#### [Aim of the task]
Transcribe the full listing so that each line reads as it does in the original.

#### [Stored data]
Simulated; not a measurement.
{"formula": "Fe2CoNi8", "space_group": "C2/m", "property": "plasma frequency and Fermi velocity", "method": {"name": "r²SCAN", "program": "The DFT code and BoltzTraP2 26.3.1", "known_error": "In our tests on 28 metals, its plasma frequencies missed the measured ones by 13% in the median and were mostly too high, most of all in the magnets Fe and FeSn, at 1.7 and 2.6 times the measured."}, "notes": ["The sums over the Fermi surface are at 300 K, without spin–orbit coupling. The plasma frequency is Drude's, unscreened. All electrons are taken to have one mean free path λ, which isn't calculated. Correlations that make electrons heavier are left out.", "These are the figures of the magnetic order that is given, and can change much with that order.", "The remaining notes are on the crystal's structure and ground state.", "r²SCAN puts the magnetic metals Cr, Fe and Co too low in energy beside many of their compounds, so one that has been made can seem unstable, most of all where that element is among its competing phases.", "r²SCAN can give a metal moments that are too large, or that the real one lacks, and can choose the wrong order."], "caution": "Some of these results are doubtful; see the notes after them.", "structure": {"cell": {"a": 12.636, "b": 3.495, "c": 5.56, "beta": 105.43}, "sites": [["Fe", "4i", 0.3644, 0, 0.819], ["Co", "2a", 0, 0, 0], ["Ni", "4i", 0.0898, 0, 0.4533], ["Ni", "4i", 0.1816, 0, 0.9059], ["Ni", "4i", 0.2723, 0, 0.3637], ["Ni", "4i", 0.4541, 0, 0.2727]], "relaxed_in": "r²SCAN", "starting_structure": "a calculated one from the Alexandria database"}, "values": {"plasma_frequency_eV": 5.75, "rms_fermi_velocity_1e5_m_per_s": 4.1, "resistivity_times_mean_free_path_1e-16_ohm_m2": 9.59, "lowest_plasma_frequency_eV": 5.58, "highest_plasma_frequency_eV": 5.86, "resistivity_times_mean_free_path_along_best_axis_1e-16_ohm_m2": 8.54, "resistivity_times_mean_free_path_along_worst_axis_1e-16_ohm_m2": 11.0, "spin_polarisation_of_current_percent": 79}, "ground_state": {"method": "r²SCAN", "program": "dft", "energy_above_hull_meV_per_atom": 33, "magnetic_order": "ferromagnetic"}, "notes_on_the_results": {"notes": ["The plasma frequency is 5.86 eV at 7° from a, 5.80 along b and 5.58 at 7° from the normal to the ab plane, with a root mean square of 5.75.", "The resistivity times λ is 8.54 × 10⁻¹⁶ Ω m² along b, 9.56 at 4° from a and 11.0 at 4° from the normal to the ab plane, with a harmonic mean of 9.59.", "The mean plasma frequency is 5.44 eV for the majority spin and 1.86 eV for the minority spin, which add in squares. In these sums the two spins have 0.14 and 0.67 states per eV and atom, with root-mean-square velocities of 9.29 and 1.46 × 10⁵ m/s. With one relaxation time, the current's spin polarisation is 79%, in favour of the majority spin.", "These figures aren't quite converged: between the two densest k-meshes that were used, the lowest, the middle and the highest plasma frequency differ by 0.23, 0.19 and 0.12 eV, and their root mean square by 3%.", "A check of the slopes at some points suggests that the interpolation makes the plasma frequency about 4% too low."]}, "run_times": {"this_property": ["r²SCAN single point with band energies, 60 runs (11 atoms, 800 k-points, spin-polarised): from 27 s (bands at 241 k-points) to 73 s (bands at 340 k-points) on 16 vCPUs, summing to 45 min.", "BoltzTraP2, band interpolation and Boltzmann transport, 3 runs (11 atoms): from 38 s (18 bands, 176 irreducible k-points) to 45 s (19 bands, 1,318 irreducible k-points) on 4 vCPUs (AMD EPYC), summing to 2.1 min.", "BoltzTraP2, band interpolation and Boltzmann transport, 2 runs (11 atoms, 19 bands): 81 s (3,958 irreducible k-points) and 8.6 min (12,564 irreducible k-points) on 32 vCPUs (AMD EPYC).", "Together these used 18 vCPU-hours."]}}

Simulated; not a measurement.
{"formula": "ScCoRuIn", "space_group": "F-43m", "property": "altermagnetism and spin splitting", "method": {"name": "r²SCAN", "program": "dft", "known_error": "Its classing of a given order agreed with a second analysis for all 137 antiferromagnets in our tests, so it is as sure as the calculated order and structure."}, "notes": ["In the calculated order, spins are opposed in half of the Co–Co pairs at 4.49 Å and in all at 6.35 Å. The real crystal's pattern can be another.", "The remaining notes are on the crystal's structure and ground state.", "r²SCAN puts the magnetic metals Cr, Fe and Co too low in energy beside many of their compounds, so one that has been made can seem unstable, most of all where that element is among its competing phases.", "r²SCAN can give a metal moments that are too large, or that the real one lacks, and can choose the wrong order."], "caution": "The crystal's structure or ground state is in some doubt; see the notes after the results.", "structure": {"cell": {"a": 6.352}, "sites": [["Sc", "4a", 0, 0, 0], ["Co", "4c", 0.25, 0.25, 0.25], ["Ru", "4d", 0.75, 0.75, 0.75], ["In", "4b", 0.5, 0.5, 0.5]], "relaxed_in": "r²SCAN", "starting_structure": "a calculated one from the Open Quantum Materials Database"}, "values": {"is_altermagnet": false, "largest_spin_moment_within_a_sphere_μB": 1.39}, "ground_state": {"method": "r²SCAN", "program": "dft", "energy_above_hull_meV_per_atom": 119, "magnetic_order": "antiferromagnetic"}, "notes_on_the_results": {"notes": ["It isn't an altermagnet, since a translation takes one spin's atoms to the other's, which makes the two spins' bands the same at every k-point. None of the orders that were searched is one.", "The remaining notes are on the crystal's structure and ground state.", "In its magnetic order, a distortion strains the crystal by up to 0.2%, which is averaged out in the structure that is given."]}}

#### [Result of this exercise]
Simulated; not a measurement.
{"formula": "Fe2CoNi8", "space_group": "C2/m", "property": "plasma frequency and Fermi velocity", "method": {"name": "r²SCAN", "program": "The DFT code and BoltzTraP2 26.3.1", "known_error": "In our tests on 28 metals, its plasma frequencies missed the measured ones by 13% in the median and were mostly too high, most of all in the magnets Fe and FeSn, at 1.7 and 2.6 times the measured."}, "notes": ["The sums over the Fermi surface are at 300 K, without spin–orbit coupling. The plasma frequency is Drude's, unscreened. All electrons are taken to have one mean free path λ, which isn't calculated. Correlations that make electrons heavier are left out.", "These are the figures of the magnetic order that is given, and can change much with that order.", "The remaining notes are on the crystal's structure and ground state.", "r²SCAN puts the magnetic metals Cr, Fe and Co too low in energy beside many of their compounds, so one that has been made can seem unstable, most of all where that element is among its competing phases.", "r²SCAN can give a metal moments that are too large, or that the real one lacks, and can choose the wrong order."], "caution": "Some of these results are doubtful; see the notes after them.", "structure": {"cell": {"a": 12.636, "b": 3.495, "c": 5.56, "beta": 105.43}, "sites": [["Fe", "4i", 0.3644, 0, 0.819], ["Co", "2a", 0, 0, 0], ["Ni", "4i", 0.0898, 0, 0.4533], ["Ni", "4i", 0.1816, 0, 0.9059], ["Ni", "4i", 0.2723, 0, 0.3637], ["Ni", "4i", 0.4541, 0, 0.2727]], "relaxed_in": "r²SCAN", "starting_structure": "a calculated one from the Alexandria database"}, "values": {"plasma_frequency_eV": 5.75, "rms_fermi_velocity_1e5_m_per_s": 4.1, "resistivity_times_mean_free_path_1e-16_ohm_m2": 9.59, "lowest_plasma_frequency_eV": 5.58, "highest_plasma_frequency_eV": 5.86, "resistivity_times_mean_free_path_along_best_axis_1e-16_ohm_m2": 8.54, "resistivity_times_mean_free_path_along_worst_axis_1e-16_ohm_m2": 11.0, "spin_polarisation_of_current_percent": 79}, "ground_state": {"method": "r²SCAN", "program": "dft", "energy_above_hull_meV_per_atom": 33, "magnetic_order": "ferromagnetic"}, "notes_on_the_results": {"notes": ["The plasma frequency is 5.86 eV at 7° from a, 5.80 along b and 5.58 at 7° from the normal to the ab plane, with a root mean square of 5.75.", "The resistivity times λ is 8.54 × 10⁻¹⁶ Ω m² along b, 9.56 at 4° from a and 11.0 at 4° from the normal to the ab plane, with a harmonic mean of 9.59.", "The mean plasma frequency is 5.44 eV for the majority spin and 1.86 eV for the minority spin, which add in squares. In these sums the two spins have 0.14 and 0.67 states per eV and atom, with root-mean-square velocities of 9.29 and 1.46 × 10⁵ m/s. With one relaxation time, the current's spin polarisation is 79%, in favour of the majority spin.", "These figures aren't quite converged: between the two densest k-meshes that were used, the lowest, the middle and the highest plasma frequency differ by 0.23, 0.19 and 0.12 eV, and their root mean square by 3%.", "A check of the slopes at some points suggests that the interpolation makes the plasma frequency about 4% too low."]}, "run_times": {"this_property": ["r²SCAN single point with band energies, 60 runs (11 atoms, 800 k-points, spin-polarised): from 27 s (bands at 241 k-points) to 73 s (bands at 340 k-points) on 16 vCPUs, summing to 45 min.", "BoltzTraP2, band interpolation and Boltzmann transport, 3 runs (11 atoms): from 38 s (18 bands, 176 irreducible k-points) to 45 s (19 bands, 1,318 irreducible k-points) on 4 vCPUs (AMD EPYC), summing to 2.1 min.", "BoltzTraP2, band interpolation and Boltzmann transport, 2 runs (11 atoms, 19 bands): 81 s (3,958 irreducible k-points) and 8.6 min (12,564 irreducible k-points) on 32 vCPUs (AMD EPYC).", "Together these used 18 vCPU-hours."]}}

Simulated; not a measurement.
{"formula": "ScCoRuIn", "space_group": "F-43m", "property": "altermagnetism and spin splitting", "method": {"name": "r²SCAN", "program": "dft", "known_error": "Its classing of a given order agreed with a second analysis for all 137 antiferromagnets in our tests, so it is as sure as the calculated order and structure."}, "notes": ["In the calculated order, spins are opposed in half of the Co–Co pairs at 4.49 Å and in all at 6.35 Å. The real crystal's pattern can be another.", "The remaining notes are on the crystal's structure and ground state.", "r²SCAN puts the magnetic metals Cr, Fe and Co too low in energy beside many of their compounds, so one that has been made can seem unstable, most of all where that element is among its competing phases.", "r²SCAN can give a metal moments that are too large, or that the real one lacks, and can choose the wrong order."], "caution": "The crystal's structure or ground state is in some doubt; see the notes after the results.", "structure": {"cell": {"a": 6.352}, "sites": [["Sc", "4a", 0, 0, 0], ["Co", "4c", 0.25, 0.25, 0.25], ["Ru", "4d", 0.75, 0.75, 0.75], ["In", "4b", 0.5, 0.5, 0.5]], "relaxed_in": "r²SCAN", "starting_structure": "a calculated one from the Open Quantum Materials Database"}, "values": {"is_altermagnet": false, "largest_spin_moment_within_a_sphere_μB": 1.39}, "ground_state": {"method": "r²SCAN", "program": "dft", "energy_above_hull_meV_per_atom": 119, "magnetic_order": "antiferromagnetic"}, "notes_on_the_results": {"notes": ["It isn't an altermagnet, since a translation takes one spin's atoms to the other's, which makes the two spins' bands the same at every k-point. None of the orders that were searched is one.", "The remaining notes are on the crystal's structure and ground state.", "In its magnetic order, a distortion strains the crystal by up to 0.2%, which is averaged out in the structure that is given."]}}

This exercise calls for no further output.